Other events?  Well, during the week one of the professional high schools that train young people for jobs in industry - this one the hotel industry - offered up a meal.  There was a party with a mini-parade where the children dressed up like Saint-Exupéry’s Le Petit Prince, The Little Prince, one of the key literary works that talked about saving the planet long before it became Touchy-Feely to do so. There was a song-fest by the elementary school children of the arrondissement:  900 chidren this year, which is quite a chorale.
     Of course there were booths scattered around the area, handing out samples so you could taste the specialties that make France delicious.  Wine, of course, but also pâtes, cheeses, chocolates and other goodies such as cotton candy, which the French call barbe à papa - Daddy’s beard.  There were also balloon sellers and even a balloon sculptor making those balloon giraffes and dachshunds children so love.  A wall 200 meters long covered with murals by local artists.  A public ball, including Bollywood dancers when the French dancers get tired.  And of course speeches, starting with the one in the vineyards already stripped of their grapes.

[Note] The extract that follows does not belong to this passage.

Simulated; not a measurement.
{"material": "amorphous Ge₂₅Sb₁₆Se₅₉", "family": "infrared chalcogenide glasses", "design": {"base": "Se", "second": "Sb", "second_percent": 16, "third": "Ge", "third_percent": 25, "fourth": null, "fourth_percent": 0}, "nominal_atomic_percent": {"Ge": 25.0, "Sb": 16.0, "Se": 59.0}, "method": "One cell of this glass, which learned potentials quenched from the melt and DFT then relaxed. One cell's values scatter about the glass's. The melts were cooled under a load, which was chosen to bring six trial glasses near their measured densities. So fast a quench leaves more disorder than a real glass has, and the composition may really crystallise or unmix. VASP then calculated the cells in r²SCAN+rVV10 at one k-point, without spin. A cell counts as relaxed if no force is over 0.15 eV/Å. A learned potential proposes how the ions follow a strain or a field, and directions in which it slides are pinned. That can leave one cell's modulus a fifth too high. The moduli are Voigt's averages, an upper bound. Neighbours are counted within 0.4 Å of the sum of their covalent radii but not across four-membered rings, and their means are over the atoms. The mean bond length averages each kind of bond's median. The formation energy is from the elements' crystals and molecules, whose runs had their own cutoff and k-meshes, with no correction. The electrons' responses are plain r²SCAN's. The spectrum is of independent electrons on a finer mesh, with the empty bands raised by HSE06's shift. Tauc's line is fitted where α is 100,000 to 400,000 per cm. The index is at 1550 nm, from that spectrum alone. The index leaves out the defects' absorption, below the Tauc gap or under 0.25 eV in r²SCAN. A nearly gapless cell's index can be a fifth from the others'.", "check_against_measurements": {"summary": "Against measurements on chalcogenide films and glasses, this method's mean error, and its root-mean-square error in a change, were: density 3% low and 4% (32 cases, and 1 with no value); Young's modulus 14% low and 20% (32 cases); index 7% high and 11% (18 cases); dielectric constant κ 4% high and 24% (8 cases, and 2 with no value); Tauc gap 22% low and 29% (27 cases). Over amorphous materials of all sorts, they were 1% high and 2% for 50 bond lengths, and 1% high and 13% for 53 coordination numbers. Between like materials the Tauc gap did no better than predicting no change. There were too few cases to judge dielectric constant κ. No formation energy or thermal conductivity was compared.", "properties": {"density": {"bar": "met", "least_change_taken_as_resolved": "10%"}, "Young's modulus": {"bar": "missed, with an error in a change of 20%, against a bar of 13% and 44% for predicting no change", "least_change_taken_as_resolved": "22%"}, "refractive index": {"bar": "missed, with an error in a change of 11%, against a bar of 3.5% and 22% for predicting no change", "least_change_taken_as_resolved": "13%"}, "mean bond length": {"bar": "missed, with an error in a change of 2.7% among films, against a bar of 2% and 22% for predicting no change", "least_change_taken_as_resolved": "4%"}, "mean coordination number": {"bar": "missed, with an error in a change of 13% (15% among films), against a bar of 10% and 69% for predicting no change", "least_change_taken_as_resolved": "17%"}}, "failed": {"Tauc gap, between like materials": "an error in a change of 29%, against a bar of 9% and 24% for predicting no change"}}, "atoms_in_the_cell": {"Ge": 25, "Sb": 16, "Se": 59}, "density_g_per_cm3": 4.683, "youngs_modulus_gpa": 19.34, "mean_coordination": 2.68, "mean_bond_length_angstrom": 2.486, "formation_energy_ev_per_atom": -0.175, "bulk_modulus_gpa": 14.605, "shear_modulus_gpa": 7.559, "failures": [], "structure_from_the_learned_potential": {"cubic_cell_side_angstrom": 14.322, "positions_angstrom": {"Ge": [[1.547, 2.972, 4.317], [11.557, 1.439, 5.113], [8.853, 13.477, 3.527], [10.392, 5.881, 5.217], [7.928, 14.14, 6.789], [6.83, 12.583, 1.023], [2.525, 4.058, 7.468], [13.618, 13.249, 11.351], [1.011, 6.48, 13.55], [6.398, 7.935, 9.112], [8.903, 0.637, 14.131], [13.243, 8.231, 5.338], [1.824, 10.398, 5.764], [14.071, 1.491, 2.252], [0.676, 8.896, 2.258], [3.451, 6.486, 5.244], [5.768, 3.136, 12.865], [11.71, 6.861, 12.742], [4.464, 8.363, 6.676], [9.465, 3.054, 7.175], [11.582, 1.019, 2.362], [7.442, 6.546, 2.848], [4.906, 11.837, 12.158], [11.166, 0.435, 8.671], [1.732, 13.781, 11.451]], "Sb": [[3.416, 5.965, 10.747], [9.483, 5.659, 9.879], [10.055, 8.445, 10.282], [6.647, 1.144, 9.962], [12.875, 11.431, 7.11], [13.891, 12.473, 2.534], [3.995, 4.622, 0.849], [8.246, 11.186, 8.385], [9.237, 9.43, 12.897], [1.981, 10.118, 12.528], [10.361, 12.06, 12.357], [6.738, 9.823, 2.963], [3.893, 0.563, 6.142], [2.612, 12.843, 9.133], [13.636, 2.164, 10.725], [10.232, 4.75, 1.683]], "Se": [[13.684, 7.192, 3.263], [4.036, 8.25, 9.166], [0.845, 4.6, 5.877], [12.104, 10.255, 4.889], [7.247, 9.771, 10.376], [9.716, 5.589, 12.522], [2.221, 7.659, 0.888], [4.027, 10.752, 6.486], [4.965, 11.44, 1.851], [6.935, 12.893, 4.951], [11.711, 13.184, 1.273], [11.189, 13.355, 6.492], [1.444, 5.04, 9.342], [9.488, 7.524, 3.764], [13.236, 5.421, 13.848], [12.482, 7.474, 10.588], [6.053, 1.545, 7.282], [0.75, 12.456, 6.045], [4.521, 9.539, 12.566], [13.963, 10.49, 0.857], [0.726, 8.586, 6.875], [2.414, 9.882, 3.518], [3.826, 2.329, 4.219], [7.31, 8.114, 1.035], [2.272, 4.54, 13.141], [6.991, 12.708, 12.975], [9.231, 12.878, 10.096], [1.476, 10.654, 9.968], [8.714, 11.376, 1.894], [0.931, 3.623, 2.131], [5.248, 7.031, 3.554], [13.753, 0.006, 9.084], [1.336, 7.615, 11.455], [0.123, 1.113, 4.661], [1.14, 14.128, 1.288], [12.226, 0.631, 12.283], [8.919, 1.667, 5.297], [4.59, 4.981, 6.901], [8.603, 5.194, 6.605], [5.066, 12.513, 9.889], [7.946, 2.274, 12.525], [6.891, 5.798, 9.979], [6.9, 8.39, 6.847], [5.873, 5.416, 13.526], [10.307, 9.642, 7.985], [12.049, 6.703, 6.71], [3.013, 12.841, 13.271], [2.375, 1.715, 7.889], [11.807, 2.839, 7.442], [8.822, 2.564, 9.405], [11.529, 4.192, 3.921], [4.521, 2.141, 0.289], [11.338, 8.663, 14.193], [1.565, 1.763, 11.89], [10.697, 2.421, 0.51], [7.302, 0.489, 1.819], [4.782, 2.83, 10.705], [7.812, 4.252, 2.45], [12.587, 11.142, 11.331]]}}, "structure_relaxed_by_dft": {"cubic_cell_side_angstrom": 14.401, "positions_angstrom": {"Ge": [[1.643, 2.828, 4.446], [11.683, 1.843, 5.095], [9.009, 13.539, 3.644], [10.386, 6.036, 5.34], [8.046, 14.24, 6.758], [7.125, 12.653, 1.013], [2.693, 4.001, 7.613], [13.645, 13.276, 11.357], [0.947, 6.444, 13.614], [6.438, 8.063, 9.156], [9.116, 0.425, 14.08], [13.253, 8.314, 5.334], [1.628, 10.503, 5.844], [14.255, 1.533, 2.248], [0.401, 9.027, 2.223], [3.515, 6.338, 5.273], [5.933, 3.115, 12.955], [11.79, 6.647, 12.685], [4.341, 8.322, 6.697], [9.497, 3.171, 7.326], [11.751, 1.347, 2.436], [7.495, 6.643, 2.93], [5.094, 11.484, 12.458], [11.251, 0.586, 8.609], [1.703, 13.689, 11.578]], "Sb": [[3.433, 6.277, 10.93], [9.578, 5.908, 9.928], [10.331, 8.686, 9.983], [6.751, 1.053, 10.154], [12.16, 11.381, 7.149], [14.054, 12.589, 2.672], [4.153, 4.702, 0.847], [7.947, 11.615, 8.313], [9.386, 9.183, 12.664], [1.93, 10.016, 12.542], [10.405, 11.899, 12.328], [6.803, 9.948, 3.05], [4.012, 0.415, 6.344], [2.685, 12.772, 9.27], [13.738, 2.159, 10.998], [10.379, 4.97, 1.711]], "Se": [[13.642, 7.229, 3.266], [4.05, 8.401, 9.204], [0.969, 4.46, 6.02], [12.247, 10.356, 4.719], [7.446, 9.851, 10.345], [9.809, 5.374, 12.533], [1.981, 7.788, 0.88], [3.938, 10.692, 6.354], [5.174, 11.556, 1.746], [6.861, 13.212, 4.896], [11.724, 13.467, 1.652], [11.355, 13.725, 6.348], [1.614, 5.047, 9.424], [9.495, 7.66, 3.864], [13.332, 5.235, 13.867], [12.499, 7.237, 10.516], [6.177, 1.453, 7.448], [0.515, 12.39, 6.506], [4.294, 8.997, 12.558], [13.634, 10.66, 0.96], [0.733, 8.491, 6.773], [2.055, 10.201, 3.456], [3.901, 2.106, 4.354], [7.35, 8.224, 1.135], [2.398, 4.614, 13.272], [7.454, 12.974, 13.132], [9.48, 12.889, 10.062], [1.476, 10.604, 9.969], [8.885, 11.38, 2.096], [1.123, 3.609, 2.262], [5.259, 7.055, 3.602], [13.781, 0.183, 9.176], [1.121, 7.477, 11.441], [0.143, 1.017, 4.684], [1.071, 14.202, 1.175], [12.277, 0.525, 12.43], [8.976, 1.853, 5.381], [4.732, 4.928, 6.921], [8.606, 5.308, 6.706], [5.059, 12.503, 10.164], [8.09, 2.213, 12.585], [6.945, 5.93, 9.987], [6.773, 8.475, 6.852], [6.039, 5.408, 13.571], [9.594, 10.469, 6.77], [11.991, 6.953, 6.818], [2.906, 12.543, 13.328], [2.555, 1.671, 8.088], [11.836, 3.057, 7.681], [8.811, 2.653, 9.536], [11.612, 4.401, 4.037], [4.687, 2.208, 0.35], [11.493, 8.503, 14.079], [1.643, 1.614, 12.035], [10.846, 2.681, 0.588], [7.628, 0.455, 1.803], [4.913, 2.786, 10.83], [7.95, 4.391, 2.457], [12.699, 11.131, 11.288]]}}, "run_times": ["melt and quench on a learned NEP in LAMMPS, and an anneal on PET-MAD-S 1.6, 6 runs (100 atoms): 835 to 987 s each on 4 vCPUs (AMD EPYC, Intel Xeon).", "r²SCAN+rVV10 relaxation in VASP, 6 runs (100 atoms): 847 to 1,457 s each on 16 vCPUs (AMD EPYC, Intel Xeon).", "r²SCAN response to a field in VASP, with no result: 80 s on 16 vCPUs (AMD EPYC).", "r²SCAN+rVV10 elastic constants in VASP, 6 runs (100 atoms): 608 to 1,403 s each on 16 vCPUs (AMD EPYC, Intel Xeon).", "HSE06 levels in VASP, 4 runs (100 atoms): 150 to 222 s each on 16 vCPUs (Intel Xeon).", "r²SCAN optical spectrum in VASP, 4 runs (100 atoms): 374 to 607 s each on 16 vCPUs (AMD EPYC, Intel Xeon).", "r²SCAN response to a field in VASP, 3 runs (100 atoms): 1,102 to 2,375 s each on 16 vCPUs (AMD EPYC, Intel Xeon).", "r²SCAN+rVV10 force constants in VASP, 3 runs (100 atoms): 391 to 845 s each on 16 vCPUs (AMD EPYC, Intel Xeon)."]}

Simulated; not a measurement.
{"material": "WGe₂ on AlGaN₂(10-10)", "family": "contacts to nitride semiconductors", "design": {"semiconductor": "AlGaN2", "face": "(10-10)", "contact": "WGe2"}, "name": "WGe₂ on AlGaN₂(10-10)", "semiconductor": "AlGaN2", "semiconductor_face": "(10-10)", "contact": "WGe2", "contact_structure": "MoSi₂ type", "contact_space_group": "I4/mmm", "spin": "none, so any magnetic order is left out", "terminating_element": null, "segregated_element": null, "method": "Periodic cells of alternating semiconductor and contact, each with two interfaces and its own orientation of the contact, which takes the strain. The learned potential PET-MAD chose each cell's endings and arrangement. Our DFT code then relaxed all but the semiconductor's middle in r²SCAN (PAW, 480 eV). A barrier joins r²SCAN's Fermi level to the bulk's HSE06 band edges through the electrostatic potential in that middle, with spin–orbit coupling in the valence edge. It is the named face's, and the interface energy is the mean of that face's and the opposite one's. The interface energy is against the bulk semiconductor and the strained contact, whose strain energy is the learned potential's, at the chemical potentials given, which are in the middle of any range that is left free, and against the pure element for any added atoms. That with no reservoir has each cell at the potentials that favour it least, of those that the two crystals allow with the difference between the two mixed elements held as given. A relaxation has settled once its forces are under 0.12 eV/Å and the next step promises under 0.03 eV, or once they are under 0.35 eV/Å and two steps have gained under 0.03 eV.", "check_against_measurements": {"summary": "This method failed its comparison with measurements on such contacts. Against published electron barriers of 13 contacts on GaN and AlN, it was 1.16 eV off (root mean square), though studies of n-type and p-type layers differ by more than that among themselves. Within one study, the difference between two contacts was 1.00 eV off, which is worse than the 0.42 eV of predicting none. AlGaN₂, BN, most compounds and interface energies are unchecked. That comparison came before the search was made to favour stoichiometric faces, and a rerun of most of its cases was still worse than predicting none. The calculated gaps of GaN and AlN are 3.15 and 5.61 eV, against a measured 3.43 (Liu et al., MRS Proceedings) and 6.02 (Physical Review B 82, 075208, 2010). So these values are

     Plus the parade that snaked through a lot of Montmartre.  In it were wine-connected groups from all over France, as well as one group focused on strawberries and another on melon, those small, flavor-packed cantaloupes from southern France.  And there were musical groups, many with a Brazilian sound, but as always a  biniou group from Brittany, blowing on the Breton version of the bagpipes.  This year’s participants included young people from Japan dressed up in kimonos and a group from Ukraine who looked really happy to be elsewhere than back home.  But the stars of the parade are the P’tits Poulbots, the drum corps of children and teenagers, Montmartre’s vintage way to keep its kids busy and out of trouble.  And these kids can drum!
     The Vendanges is the Big Moment for Montmartre, event-wise.  A bit kitsch, for sure.  But we’ve learned to grin and bear it, and even embrace it.  And then we rejoice when all the additional tourists, Parisian and foreign, go home and leave us to our Butte.
     But the children enjoy it, especially the balloon-and-candy side of it. And it’s only once a year.